ASSIGNED TASK
The records below hold a stretch from the line with "438 GPa & - \\" through the line with "orthorhombic PON (phosphoryl"; return exactly those lines, ends included, and nothing more.

DATA EXTRACTS

***

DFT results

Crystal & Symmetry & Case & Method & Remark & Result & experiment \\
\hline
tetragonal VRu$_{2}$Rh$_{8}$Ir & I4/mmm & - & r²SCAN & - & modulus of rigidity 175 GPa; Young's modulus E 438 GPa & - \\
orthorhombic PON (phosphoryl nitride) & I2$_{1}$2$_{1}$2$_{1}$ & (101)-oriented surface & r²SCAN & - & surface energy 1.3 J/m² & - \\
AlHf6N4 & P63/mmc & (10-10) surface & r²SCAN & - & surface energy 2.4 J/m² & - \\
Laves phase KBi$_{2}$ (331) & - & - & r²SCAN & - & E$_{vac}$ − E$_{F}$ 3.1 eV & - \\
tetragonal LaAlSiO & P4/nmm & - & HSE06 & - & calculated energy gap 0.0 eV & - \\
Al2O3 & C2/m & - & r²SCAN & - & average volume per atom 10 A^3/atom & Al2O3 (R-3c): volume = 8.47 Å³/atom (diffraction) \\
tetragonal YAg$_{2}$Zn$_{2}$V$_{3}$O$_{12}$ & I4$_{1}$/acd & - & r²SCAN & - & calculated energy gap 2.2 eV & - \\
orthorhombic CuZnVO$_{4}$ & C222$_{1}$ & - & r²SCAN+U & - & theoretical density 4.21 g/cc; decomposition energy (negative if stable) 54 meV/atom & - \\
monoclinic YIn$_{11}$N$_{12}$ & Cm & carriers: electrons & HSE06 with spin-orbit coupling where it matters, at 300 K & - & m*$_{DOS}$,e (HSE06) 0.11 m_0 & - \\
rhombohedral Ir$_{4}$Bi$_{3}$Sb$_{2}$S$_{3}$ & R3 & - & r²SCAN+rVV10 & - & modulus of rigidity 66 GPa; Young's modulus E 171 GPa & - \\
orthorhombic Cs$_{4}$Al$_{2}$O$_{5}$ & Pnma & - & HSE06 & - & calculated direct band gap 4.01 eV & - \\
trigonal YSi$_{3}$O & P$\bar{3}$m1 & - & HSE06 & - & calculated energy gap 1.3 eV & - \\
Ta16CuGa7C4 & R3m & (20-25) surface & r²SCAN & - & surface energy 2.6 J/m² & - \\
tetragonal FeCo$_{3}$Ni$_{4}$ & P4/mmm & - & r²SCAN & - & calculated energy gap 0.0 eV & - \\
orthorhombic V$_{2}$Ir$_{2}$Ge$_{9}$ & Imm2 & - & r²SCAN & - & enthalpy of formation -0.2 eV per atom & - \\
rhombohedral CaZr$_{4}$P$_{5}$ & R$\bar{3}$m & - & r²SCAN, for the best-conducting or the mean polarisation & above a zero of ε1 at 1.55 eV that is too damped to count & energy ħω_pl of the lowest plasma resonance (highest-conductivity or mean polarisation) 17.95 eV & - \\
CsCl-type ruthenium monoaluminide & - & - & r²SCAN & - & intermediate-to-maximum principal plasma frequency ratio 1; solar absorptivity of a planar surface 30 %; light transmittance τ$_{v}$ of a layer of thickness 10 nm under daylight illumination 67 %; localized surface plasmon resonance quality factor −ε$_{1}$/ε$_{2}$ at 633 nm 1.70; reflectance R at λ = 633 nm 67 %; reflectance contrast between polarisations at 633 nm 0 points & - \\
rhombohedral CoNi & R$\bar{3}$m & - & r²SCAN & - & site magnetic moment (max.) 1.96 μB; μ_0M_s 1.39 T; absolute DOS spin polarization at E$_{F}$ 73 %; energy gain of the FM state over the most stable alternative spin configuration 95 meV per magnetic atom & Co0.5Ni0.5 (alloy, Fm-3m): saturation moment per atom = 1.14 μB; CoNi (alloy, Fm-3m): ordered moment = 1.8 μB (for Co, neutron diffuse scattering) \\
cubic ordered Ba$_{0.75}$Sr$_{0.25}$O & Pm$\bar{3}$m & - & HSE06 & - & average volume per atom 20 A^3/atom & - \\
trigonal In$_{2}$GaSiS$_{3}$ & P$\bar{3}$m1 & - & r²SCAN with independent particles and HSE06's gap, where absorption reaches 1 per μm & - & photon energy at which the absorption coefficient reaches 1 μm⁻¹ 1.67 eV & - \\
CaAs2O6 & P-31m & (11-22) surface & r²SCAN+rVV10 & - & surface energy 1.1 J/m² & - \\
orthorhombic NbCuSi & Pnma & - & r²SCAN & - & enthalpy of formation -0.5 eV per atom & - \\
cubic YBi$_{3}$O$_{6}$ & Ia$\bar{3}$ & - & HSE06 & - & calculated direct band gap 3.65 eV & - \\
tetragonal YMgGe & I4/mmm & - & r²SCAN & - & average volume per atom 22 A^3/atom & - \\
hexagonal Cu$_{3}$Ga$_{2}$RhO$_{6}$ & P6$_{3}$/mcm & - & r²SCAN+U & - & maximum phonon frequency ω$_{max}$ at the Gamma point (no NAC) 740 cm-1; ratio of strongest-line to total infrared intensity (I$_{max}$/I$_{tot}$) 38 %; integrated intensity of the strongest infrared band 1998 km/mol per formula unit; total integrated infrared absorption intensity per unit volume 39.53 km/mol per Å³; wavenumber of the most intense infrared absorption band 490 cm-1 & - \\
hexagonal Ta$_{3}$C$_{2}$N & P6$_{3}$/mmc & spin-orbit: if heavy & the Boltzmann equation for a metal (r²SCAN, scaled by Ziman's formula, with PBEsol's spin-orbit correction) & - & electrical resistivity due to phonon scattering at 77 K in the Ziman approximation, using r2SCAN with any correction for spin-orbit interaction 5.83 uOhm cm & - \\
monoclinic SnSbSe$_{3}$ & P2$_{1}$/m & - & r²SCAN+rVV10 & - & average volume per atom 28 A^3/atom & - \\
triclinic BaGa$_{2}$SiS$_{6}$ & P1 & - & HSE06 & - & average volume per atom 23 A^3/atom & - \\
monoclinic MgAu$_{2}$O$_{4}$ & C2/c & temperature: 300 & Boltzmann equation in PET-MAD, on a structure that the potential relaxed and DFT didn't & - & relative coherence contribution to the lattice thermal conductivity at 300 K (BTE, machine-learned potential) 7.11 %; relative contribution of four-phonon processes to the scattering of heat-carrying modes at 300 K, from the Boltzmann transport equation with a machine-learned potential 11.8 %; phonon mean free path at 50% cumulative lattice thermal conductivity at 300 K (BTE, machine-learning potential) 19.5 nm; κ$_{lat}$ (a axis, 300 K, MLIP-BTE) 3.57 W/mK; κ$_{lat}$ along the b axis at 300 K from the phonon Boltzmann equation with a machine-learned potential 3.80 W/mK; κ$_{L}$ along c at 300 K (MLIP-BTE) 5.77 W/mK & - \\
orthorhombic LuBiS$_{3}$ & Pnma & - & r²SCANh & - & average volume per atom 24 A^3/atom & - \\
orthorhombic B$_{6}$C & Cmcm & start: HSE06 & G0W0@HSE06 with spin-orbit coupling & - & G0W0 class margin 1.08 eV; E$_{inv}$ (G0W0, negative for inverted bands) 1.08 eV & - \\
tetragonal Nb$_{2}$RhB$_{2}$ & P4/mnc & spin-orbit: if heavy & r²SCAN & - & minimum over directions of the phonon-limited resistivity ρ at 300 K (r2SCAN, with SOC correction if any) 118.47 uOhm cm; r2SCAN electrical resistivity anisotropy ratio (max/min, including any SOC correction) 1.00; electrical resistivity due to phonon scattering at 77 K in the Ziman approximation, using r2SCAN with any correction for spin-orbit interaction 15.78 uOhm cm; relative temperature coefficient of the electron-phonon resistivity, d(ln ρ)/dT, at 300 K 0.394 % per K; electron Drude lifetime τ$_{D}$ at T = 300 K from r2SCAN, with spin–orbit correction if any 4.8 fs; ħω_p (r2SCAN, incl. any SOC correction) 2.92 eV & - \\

***

FINAL ANSWER
tetragonal VRu$_{2}$Rh$_{8}$Ir & I4/mmm & - & r²SCAN & - & modulus of rigidity 175 GPa; Young's modulus E 438 GPa & - \\
orthorhombic PON (phosphoryl nitride) & I2$_{1}$2$_{1}$2$_{1}$ & (101)-oriented surface & r²SCAN & - & surface energy 1.3 J/m² & - \\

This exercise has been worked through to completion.